**Work instructions:** Please return the lines below verbatim, beginning at the one that has "Calculations on VCu2AgSe4" and stopping after the one that has "Calculations on Mn3FeB2", and add no other lines.

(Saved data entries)
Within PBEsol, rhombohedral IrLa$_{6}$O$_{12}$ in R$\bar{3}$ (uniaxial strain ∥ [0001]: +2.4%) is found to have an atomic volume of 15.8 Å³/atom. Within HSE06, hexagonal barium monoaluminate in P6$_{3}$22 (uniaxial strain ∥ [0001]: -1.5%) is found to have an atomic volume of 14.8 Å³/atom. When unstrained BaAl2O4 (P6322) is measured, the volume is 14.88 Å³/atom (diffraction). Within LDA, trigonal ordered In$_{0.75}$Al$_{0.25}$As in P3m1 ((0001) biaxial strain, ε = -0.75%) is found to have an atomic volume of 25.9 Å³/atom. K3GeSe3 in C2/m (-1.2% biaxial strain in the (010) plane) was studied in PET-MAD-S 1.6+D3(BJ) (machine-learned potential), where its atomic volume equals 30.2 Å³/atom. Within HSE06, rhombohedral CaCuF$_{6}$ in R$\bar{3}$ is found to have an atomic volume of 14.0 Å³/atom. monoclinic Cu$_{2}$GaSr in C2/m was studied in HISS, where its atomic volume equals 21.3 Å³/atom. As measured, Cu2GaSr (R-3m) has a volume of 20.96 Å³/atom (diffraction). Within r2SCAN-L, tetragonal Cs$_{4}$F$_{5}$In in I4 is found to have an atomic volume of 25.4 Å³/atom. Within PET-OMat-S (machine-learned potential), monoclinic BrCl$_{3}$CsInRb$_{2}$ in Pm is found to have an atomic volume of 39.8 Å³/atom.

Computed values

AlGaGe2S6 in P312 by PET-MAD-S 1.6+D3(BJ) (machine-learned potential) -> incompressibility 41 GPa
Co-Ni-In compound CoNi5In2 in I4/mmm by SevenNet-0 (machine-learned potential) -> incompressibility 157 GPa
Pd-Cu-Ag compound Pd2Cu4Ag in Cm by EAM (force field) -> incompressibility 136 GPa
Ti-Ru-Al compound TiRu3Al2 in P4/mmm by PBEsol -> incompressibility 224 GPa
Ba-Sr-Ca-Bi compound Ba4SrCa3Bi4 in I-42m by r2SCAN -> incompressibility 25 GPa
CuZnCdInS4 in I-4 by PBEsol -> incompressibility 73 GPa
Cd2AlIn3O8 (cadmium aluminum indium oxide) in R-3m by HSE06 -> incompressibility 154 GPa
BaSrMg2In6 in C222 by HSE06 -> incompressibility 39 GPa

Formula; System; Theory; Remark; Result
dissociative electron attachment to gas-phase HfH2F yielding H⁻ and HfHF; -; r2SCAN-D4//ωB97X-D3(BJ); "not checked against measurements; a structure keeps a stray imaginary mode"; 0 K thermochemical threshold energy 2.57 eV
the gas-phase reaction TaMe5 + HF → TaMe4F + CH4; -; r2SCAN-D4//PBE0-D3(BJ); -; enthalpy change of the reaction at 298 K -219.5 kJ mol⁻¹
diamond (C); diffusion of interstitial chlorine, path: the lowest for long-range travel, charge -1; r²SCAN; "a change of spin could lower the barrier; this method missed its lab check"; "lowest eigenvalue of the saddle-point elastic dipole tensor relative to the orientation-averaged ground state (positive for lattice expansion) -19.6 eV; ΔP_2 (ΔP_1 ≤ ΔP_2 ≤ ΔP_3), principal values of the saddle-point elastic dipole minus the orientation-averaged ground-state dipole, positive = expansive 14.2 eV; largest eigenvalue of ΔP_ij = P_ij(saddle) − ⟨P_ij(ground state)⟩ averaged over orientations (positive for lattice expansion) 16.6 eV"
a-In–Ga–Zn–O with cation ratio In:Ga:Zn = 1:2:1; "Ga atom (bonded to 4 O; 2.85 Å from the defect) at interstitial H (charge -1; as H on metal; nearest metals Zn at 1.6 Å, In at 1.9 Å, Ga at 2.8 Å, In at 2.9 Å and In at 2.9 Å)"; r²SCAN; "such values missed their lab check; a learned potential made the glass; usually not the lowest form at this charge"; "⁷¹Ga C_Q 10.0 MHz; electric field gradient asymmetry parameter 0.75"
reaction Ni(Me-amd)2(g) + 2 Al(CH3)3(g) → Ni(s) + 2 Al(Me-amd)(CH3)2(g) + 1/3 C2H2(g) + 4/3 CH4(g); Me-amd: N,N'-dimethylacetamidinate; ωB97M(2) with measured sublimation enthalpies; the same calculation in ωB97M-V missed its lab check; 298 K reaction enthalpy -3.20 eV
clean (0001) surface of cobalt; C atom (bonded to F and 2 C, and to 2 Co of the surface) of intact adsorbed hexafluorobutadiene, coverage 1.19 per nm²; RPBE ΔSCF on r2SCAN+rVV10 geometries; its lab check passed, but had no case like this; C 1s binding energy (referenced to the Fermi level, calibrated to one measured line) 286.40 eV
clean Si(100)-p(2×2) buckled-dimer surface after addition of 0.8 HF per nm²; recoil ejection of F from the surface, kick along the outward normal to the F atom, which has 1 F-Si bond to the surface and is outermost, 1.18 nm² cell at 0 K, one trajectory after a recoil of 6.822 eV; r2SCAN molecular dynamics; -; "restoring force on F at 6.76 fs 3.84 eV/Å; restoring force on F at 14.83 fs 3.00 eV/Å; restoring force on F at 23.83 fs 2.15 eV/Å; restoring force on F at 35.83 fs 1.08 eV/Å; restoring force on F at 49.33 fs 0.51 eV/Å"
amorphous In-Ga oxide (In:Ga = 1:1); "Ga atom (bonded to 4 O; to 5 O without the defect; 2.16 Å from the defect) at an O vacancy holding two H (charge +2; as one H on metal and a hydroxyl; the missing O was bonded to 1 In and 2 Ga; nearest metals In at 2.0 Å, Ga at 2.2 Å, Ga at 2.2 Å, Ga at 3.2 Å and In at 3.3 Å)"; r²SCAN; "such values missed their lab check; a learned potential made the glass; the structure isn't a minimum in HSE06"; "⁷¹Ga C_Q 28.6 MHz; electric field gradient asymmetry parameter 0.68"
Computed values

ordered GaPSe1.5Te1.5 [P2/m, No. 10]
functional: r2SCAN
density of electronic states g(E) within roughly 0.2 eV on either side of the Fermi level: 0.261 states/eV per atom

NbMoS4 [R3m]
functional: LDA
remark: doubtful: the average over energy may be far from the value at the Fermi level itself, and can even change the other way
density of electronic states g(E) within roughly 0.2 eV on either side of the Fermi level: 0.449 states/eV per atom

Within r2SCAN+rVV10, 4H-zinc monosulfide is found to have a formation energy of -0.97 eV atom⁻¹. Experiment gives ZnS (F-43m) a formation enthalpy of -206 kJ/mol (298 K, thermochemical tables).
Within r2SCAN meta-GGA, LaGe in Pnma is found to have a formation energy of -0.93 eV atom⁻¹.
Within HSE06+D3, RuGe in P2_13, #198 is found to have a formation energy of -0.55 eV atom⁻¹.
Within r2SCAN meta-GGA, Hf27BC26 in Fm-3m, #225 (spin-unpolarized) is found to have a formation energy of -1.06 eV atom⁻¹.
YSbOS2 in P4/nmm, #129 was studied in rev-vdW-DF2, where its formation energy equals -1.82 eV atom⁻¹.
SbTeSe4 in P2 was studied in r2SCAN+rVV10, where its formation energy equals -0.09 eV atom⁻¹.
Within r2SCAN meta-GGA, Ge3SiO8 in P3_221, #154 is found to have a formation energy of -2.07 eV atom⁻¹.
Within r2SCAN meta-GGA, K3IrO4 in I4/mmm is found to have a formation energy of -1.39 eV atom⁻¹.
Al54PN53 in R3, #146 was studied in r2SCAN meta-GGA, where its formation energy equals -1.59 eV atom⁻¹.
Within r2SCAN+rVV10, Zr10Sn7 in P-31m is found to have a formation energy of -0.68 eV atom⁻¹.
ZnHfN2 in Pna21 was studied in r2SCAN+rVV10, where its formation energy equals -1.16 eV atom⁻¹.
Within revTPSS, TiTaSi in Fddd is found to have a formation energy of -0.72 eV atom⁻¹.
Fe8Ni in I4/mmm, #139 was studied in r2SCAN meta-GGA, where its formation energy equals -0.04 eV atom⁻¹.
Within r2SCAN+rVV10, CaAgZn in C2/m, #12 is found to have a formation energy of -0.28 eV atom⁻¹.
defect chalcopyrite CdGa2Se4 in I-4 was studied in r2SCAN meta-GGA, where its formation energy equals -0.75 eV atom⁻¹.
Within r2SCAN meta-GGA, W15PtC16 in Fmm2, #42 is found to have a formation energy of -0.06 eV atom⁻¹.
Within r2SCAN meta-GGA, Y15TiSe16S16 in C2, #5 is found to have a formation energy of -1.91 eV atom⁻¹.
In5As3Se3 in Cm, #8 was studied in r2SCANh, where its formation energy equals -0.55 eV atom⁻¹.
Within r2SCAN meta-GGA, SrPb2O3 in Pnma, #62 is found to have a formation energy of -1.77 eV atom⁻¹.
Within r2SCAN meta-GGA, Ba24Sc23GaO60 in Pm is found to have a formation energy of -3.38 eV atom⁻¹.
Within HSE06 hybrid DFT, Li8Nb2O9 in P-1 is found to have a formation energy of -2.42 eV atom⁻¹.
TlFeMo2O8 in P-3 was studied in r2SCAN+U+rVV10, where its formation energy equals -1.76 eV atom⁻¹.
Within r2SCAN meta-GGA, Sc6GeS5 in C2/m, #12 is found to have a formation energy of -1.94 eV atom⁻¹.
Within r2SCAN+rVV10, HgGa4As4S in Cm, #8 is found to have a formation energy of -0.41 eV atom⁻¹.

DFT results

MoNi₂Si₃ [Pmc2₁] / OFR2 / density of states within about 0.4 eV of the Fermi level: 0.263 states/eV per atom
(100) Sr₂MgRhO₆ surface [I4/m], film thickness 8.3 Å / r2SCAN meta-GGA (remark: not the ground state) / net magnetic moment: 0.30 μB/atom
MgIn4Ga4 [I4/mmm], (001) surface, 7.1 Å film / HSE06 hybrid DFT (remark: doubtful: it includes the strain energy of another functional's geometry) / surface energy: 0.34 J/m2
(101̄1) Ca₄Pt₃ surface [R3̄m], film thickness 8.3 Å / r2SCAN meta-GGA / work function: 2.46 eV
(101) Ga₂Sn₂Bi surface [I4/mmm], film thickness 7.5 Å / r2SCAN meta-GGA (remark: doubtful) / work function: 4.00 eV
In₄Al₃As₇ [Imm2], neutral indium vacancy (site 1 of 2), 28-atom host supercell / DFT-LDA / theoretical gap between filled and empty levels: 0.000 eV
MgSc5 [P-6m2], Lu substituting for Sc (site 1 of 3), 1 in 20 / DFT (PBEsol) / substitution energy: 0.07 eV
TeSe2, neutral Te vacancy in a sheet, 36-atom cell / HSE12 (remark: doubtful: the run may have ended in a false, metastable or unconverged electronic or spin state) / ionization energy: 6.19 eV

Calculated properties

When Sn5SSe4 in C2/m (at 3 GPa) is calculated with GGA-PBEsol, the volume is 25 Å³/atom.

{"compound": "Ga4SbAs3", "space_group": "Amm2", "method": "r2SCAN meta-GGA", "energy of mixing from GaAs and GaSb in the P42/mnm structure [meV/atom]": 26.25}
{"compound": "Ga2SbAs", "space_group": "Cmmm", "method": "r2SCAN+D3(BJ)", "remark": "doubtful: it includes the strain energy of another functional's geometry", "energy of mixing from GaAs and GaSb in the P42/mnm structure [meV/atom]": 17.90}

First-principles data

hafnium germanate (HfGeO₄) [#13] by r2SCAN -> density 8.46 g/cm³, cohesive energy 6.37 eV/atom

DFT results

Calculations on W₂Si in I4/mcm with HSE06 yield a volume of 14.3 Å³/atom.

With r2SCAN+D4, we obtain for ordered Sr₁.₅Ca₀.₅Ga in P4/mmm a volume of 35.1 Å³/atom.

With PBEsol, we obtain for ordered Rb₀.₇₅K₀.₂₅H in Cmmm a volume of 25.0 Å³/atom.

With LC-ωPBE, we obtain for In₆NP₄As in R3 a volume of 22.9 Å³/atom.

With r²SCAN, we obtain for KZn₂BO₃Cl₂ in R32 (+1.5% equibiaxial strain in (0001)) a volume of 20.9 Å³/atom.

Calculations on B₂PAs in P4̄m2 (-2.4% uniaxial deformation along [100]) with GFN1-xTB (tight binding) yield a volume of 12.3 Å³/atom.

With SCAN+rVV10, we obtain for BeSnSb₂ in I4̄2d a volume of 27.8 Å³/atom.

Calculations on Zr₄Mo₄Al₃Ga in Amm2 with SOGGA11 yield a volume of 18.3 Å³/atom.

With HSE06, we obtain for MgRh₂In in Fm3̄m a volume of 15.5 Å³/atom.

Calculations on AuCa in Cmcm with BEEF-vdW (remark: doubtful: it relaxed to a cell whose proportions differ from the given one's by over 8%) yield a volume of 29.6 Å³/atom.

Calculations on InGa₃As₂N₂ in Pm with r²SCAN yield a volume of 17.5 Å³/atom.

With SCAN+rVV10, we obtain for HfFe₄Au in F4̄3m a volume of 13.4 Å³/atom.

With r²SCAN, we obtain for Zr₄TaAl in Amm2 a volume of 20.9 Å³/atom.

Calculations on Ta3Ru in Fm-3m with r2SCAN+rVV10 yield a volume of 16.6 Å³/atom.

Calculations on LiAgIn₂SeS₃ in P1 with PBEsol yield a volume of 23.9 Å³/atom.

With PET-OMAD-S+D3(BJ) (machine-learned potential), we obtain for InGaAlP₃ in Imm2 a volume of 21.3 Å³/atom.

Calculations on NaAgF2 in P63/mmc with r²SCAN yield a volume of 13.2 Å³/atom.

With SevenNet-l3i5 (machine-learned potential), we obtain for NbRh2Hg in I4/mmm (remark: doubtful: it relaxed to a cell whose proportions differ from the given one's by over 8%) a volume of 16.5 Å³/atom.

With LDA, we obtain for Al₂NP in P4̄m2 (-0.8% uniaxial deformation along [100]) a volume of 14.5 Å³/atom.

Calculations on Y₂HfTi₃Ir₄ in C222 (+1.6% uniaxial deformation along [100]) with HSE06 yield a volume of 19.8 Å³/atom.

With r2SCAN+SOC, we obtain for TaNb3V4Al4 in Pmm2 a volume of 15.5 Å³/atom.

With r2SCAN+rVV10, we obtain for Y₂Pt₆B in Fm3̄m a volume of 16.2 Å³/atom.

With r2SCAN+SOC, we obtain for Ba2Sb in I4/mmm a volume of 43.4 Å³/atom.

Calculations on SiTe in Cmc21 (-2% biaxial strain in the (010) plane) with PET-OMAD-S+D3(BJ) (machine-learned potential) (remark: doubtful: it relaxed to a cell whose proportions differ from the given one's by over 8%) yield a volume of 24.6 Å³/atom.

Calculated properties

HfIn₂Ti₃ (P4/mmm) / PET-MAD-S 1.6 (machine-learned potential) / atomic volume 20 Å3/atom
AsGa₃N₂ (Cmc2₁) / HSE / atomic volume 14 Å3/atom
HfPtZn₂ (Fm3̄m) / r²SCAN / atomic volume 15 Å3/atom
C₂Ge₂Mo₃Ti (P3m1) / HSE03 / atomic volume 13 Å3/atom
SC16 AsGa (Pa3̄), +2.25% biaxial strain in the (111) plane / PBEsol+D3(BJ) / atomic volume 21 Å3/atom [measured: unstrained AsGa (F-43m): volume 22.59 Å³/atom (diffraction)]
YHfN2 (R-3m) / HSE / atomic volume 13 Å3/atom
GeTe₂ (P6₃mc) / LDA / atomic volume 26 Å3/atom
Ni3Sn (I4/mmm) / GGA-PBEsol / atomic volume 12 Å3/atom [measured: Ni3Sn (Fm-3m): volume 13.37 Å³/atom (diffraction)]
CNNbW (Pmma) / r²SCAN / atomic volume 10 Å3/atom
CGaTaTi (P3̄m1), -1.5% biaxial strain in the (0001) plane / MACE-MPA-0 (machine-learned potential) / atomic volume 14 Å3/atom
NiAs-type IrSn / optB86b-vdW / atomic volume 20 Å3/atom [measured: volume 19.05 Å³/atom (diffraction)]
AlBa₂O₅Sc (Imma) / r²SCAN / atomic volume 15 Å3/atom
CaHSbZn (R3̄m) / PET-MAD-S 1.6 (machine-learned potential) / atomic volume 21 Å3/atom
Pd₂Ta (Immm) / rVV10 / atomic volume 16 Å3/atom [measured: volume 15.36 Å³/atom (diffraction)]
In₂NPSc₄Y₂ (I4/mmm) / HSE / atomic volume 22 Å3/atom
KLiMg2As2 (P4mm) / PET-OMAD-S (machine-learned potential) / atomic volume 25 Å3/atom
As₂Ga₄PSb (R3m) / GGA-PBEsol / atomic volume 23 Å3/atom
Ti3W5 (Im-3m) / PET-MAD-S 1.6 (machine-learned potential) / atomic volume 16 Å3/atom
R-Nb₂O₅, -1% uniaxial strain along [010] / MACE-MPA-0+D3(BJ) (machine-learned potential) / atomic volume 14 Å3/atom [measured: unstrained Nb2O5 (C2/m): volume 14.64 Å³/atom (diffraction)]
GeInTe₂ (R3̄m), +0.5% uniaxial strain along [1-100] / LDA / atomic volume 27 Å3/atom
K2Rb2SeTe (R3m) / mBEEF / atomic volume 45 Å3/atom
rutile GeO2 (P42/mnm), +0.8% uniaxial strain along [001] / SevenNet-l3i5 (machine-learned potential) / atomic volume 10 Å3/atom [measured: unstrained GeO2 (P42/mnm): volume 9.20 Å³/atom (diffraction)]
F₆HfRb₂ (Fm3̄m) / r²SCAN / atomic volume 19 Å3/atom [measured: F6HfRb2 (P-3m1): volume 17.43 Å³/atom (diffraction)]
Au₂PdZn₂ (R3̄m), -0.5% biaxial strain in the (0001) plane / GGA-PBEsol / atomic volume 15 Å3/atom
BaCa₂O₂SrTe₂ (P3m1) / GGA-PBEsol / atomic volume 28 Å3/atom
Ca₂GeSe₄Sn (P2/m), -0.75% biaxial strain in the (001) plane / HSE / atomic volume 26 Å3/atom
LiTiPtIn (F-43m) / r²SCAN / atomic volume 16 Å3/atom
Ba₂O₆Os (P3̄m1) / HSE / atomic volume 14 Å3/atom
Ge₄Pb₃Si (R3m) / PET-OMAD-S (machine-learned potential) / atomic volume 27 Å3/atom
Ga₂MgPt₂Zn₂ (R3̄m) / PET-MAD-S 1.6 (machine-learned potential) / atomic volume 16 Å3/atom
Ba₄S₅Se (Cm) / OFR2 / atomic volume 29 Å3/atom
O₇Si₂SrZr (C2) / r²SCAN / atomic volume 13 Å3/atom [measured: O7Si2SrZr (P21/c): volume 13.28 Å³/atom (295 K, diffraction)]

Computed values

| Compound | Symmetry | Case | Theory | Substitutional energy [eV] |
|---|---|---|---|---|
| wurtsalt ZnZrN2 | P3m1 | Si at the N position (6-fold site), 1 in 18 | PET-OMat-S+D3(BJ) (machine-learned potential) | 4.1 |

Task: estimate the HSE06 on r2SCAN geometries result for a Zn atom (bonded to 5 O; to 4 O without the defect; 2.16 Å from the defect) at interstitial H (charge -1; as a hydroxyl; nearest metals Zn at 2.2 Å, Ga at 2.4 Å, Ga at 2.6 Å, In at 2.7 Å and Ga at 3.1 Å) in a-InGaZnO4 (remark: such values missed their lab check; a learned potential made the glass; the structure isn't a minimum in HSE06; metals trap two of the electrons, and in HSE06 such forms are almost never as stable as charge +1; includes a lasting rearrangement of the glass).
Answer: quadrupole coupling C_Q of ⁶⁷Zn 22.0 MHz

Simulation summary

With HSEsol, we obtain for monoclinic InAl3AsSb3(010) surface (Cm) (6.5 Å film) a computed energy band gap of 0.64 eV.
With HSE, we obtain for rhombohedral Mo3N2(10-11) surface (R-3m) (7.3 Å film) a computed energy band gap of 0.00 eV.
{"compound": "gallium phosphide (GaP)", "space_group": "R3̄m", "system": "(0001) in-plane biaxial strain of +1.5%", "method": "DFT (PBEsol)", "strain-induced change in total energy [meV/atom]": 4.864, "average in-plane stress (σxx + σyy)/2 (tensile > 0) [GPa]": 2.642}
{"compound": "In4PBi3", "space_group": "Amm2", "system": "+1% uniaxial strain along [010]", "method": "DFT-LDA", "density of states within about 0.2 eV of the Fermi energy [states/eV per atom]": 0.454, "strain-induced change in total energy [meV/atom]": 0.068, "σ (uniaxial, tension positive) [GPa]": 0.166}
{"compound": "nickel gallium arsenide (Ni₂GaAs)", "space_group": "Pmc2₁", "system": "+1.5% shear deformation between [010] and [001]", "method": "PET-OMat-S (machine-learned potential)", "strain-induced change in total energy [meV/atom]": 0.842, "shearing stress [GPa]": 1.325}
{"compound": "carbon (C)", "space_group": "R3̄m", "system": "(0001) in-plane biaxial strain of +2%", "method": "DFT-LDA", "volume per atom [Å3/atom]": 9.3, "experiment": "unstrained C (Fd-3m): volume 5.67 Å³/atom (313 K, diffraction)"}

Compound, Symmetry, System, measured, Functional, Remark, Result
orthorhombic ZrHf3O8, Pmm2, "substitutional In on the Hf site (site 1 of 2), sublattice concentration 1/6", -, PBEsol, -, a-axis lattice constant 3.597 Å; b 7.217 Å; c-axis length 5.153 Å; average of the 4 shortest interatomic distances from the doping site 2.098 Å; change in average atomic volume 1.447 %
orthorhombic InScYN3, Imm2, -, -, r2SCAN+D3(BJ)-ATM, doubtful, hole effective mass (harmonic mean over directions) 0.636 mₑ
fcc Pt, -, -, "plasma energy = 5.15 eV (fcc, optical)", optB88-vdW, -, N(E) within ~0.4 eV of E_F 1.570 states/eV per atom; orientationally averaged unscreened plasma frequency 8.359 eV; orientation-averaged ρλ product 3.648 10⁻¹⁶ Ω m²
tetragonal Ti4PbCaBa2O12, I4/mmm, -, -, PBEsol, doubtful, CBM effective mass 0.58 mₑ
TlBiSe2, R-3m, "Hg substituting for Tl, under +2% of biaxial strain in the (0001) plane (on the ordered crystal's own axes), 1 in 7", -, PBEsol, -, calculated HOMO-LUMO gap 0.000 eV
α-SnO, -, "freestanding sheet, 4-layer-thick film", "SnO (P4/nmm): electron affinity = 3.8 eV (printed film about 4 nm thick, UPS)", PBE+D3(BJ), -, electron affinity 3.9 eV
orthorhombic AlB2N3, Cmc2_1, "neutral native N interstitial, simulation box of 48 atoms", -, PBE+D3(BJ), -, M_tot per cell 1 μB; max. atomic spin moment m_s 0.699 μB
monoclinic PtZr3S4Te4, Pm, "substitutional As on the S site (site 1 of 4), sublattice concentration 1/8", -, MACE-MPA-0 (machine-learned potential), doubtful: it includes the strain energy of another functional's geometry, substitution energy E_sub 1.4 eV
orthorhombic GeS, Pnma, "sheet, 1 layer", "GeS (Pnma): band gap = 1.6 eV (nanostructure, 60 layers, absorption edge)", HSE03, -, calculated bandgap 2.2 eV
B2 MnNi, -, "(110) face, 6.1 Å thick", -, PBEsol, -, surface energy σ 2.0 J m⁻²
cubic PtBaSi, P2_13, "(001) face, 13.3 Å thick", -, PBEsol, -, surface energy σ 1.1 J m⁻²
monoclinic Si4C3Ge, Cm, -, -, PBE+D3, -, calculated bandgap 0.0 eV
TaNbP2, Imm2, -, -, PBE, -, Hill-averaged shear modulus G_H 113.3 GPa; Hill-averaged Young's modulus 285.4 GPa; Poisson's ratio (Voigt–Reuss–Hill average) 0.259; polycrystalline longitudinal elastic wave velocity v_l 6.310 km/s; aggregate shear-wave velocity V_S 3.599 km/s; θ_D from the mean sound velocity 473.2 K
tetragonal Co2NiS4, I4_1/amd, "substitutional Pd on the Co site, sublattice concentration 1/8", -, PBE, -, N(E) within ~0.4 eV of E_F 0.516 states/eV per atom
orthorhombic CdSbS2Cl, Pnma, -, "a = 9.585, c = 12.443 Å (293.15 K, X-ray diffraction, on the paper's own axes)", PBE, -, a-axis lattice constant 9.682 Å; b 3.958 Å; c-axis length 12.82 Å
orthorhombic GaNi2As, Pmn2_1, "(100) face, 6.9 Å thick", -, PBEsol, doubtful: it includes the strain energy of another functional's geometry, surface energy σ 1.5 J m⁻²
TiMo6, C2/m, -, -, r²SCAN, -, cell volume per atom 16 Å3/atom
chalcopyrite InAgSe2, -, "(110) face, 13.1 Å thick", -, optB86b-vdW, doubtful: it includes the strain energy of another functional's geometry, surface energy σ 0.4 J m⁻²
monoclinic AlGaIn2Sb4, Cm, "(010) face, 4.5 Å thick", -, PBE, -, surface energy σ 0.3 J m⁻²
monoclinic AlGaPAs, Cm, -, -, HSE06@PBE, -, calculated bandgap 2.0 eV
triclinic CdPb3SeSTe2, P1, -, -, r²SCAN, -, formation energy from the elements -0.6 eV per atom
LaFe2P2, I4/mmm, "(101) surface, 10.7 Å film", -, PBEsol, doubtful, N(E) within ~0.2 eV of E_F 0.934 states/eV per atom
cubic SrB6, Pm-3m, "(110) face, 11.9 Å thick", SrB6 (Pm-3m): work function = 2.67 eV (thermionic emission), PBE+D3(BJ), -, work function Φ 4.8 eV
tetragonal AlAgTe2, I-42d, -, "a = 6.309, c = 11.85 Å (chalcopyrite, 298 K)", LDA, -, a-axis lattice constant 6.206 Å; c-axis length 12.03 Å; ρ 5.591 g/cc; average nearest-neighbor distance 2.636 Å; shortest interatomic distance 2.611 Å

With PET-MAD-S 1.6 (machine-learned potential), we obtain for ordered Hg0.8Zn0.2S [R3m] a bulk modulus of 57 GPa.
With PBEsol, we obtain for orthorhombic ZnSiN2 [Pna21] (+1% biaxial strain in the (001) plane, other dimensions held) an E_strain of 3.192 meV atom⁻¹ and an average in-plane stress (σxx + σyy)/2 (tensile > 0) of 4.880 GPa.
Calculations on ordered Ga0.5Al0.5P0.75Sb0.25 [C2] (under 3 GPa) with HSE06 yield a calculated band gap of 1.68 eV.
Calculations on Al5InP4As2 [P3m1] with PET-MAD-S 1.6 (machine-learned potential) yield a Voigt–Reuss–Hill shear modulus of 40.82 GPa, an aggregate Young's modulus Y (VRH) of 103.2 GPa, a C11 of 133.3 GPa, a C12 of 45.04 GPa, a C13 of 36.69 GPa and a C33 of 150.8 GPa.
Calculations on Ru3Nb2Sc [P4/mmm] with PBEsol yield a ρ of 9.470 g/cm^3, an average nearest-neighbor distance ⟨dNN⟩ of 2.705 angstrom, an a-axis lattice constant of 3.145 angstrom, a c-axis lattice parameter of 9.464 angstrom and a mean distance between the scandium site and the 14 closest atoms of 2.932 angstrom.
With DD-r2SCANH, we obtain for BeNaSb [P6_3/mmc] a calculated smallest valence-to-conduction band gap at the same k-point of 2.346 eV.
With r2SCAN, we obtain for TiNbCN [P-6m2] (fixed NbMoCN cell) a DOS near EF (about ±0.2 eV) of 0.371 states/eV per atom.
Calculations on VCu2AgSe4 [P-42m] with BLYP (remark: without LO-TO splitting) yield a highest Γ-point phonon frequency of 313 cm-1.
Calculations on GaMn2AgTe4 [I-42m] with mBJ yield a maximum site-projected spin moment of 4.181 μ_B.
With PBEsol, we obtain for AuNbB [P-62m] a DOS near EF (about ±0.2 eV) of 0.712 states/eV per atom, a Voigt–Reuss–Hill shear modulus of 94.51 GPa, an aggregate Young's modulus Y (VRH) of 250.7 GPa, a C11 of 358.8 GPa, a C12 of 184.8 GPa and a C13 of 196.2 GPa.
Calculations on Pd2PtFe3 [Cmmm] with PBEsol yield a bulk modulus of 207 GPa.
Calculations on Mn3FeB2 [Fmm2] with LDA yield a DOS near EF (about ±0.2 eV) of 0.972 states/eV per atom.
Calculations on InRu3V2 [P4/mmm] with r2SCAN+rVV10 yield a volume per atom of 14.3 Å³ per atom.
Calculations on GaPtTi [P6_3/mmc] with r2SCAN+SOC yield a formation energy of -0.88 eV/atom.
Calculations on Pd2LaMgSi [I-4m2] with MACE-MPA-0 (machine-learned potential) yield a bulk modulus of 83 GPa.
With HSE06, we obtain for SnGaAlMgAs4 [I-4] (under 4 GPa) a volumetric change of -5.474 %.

**Task solution:**
Calculations on VCu2AgSe4 [P-42m] with BLYP (remark: without LO-TO splitting) yield a highest Γ-point phonon frequency of 313 cm-1.
Calculations on GaMn2AgTe4 [I-42m] with mBJ yield a maximum site-projected spin moment of 4.181 μ_B.
With PBEsol, we obtain for AuNbB [P-62m] a DOS near EF (about ±0.2 eV) of 0.712 states/eV per atom, a Voigt–Reuss–Hill shear modulus of 94.51 GPa, an aggregate Young's modulus Y (VRH) of 250.7 GPa, a C11 of 358.8 GPa, a C12 of 184.8 GPa and a C13 of 196.2 GPa.
Calculations on Pd2PtFe3 [Cmmm] with PBEsol yield a bulk modulus of 207 GPa.
Calculations on Mn3FeB2 [Fmm2] with LDA yield a DOS near EF (about ±0.2 eV) of 0.972 states/eV per atom.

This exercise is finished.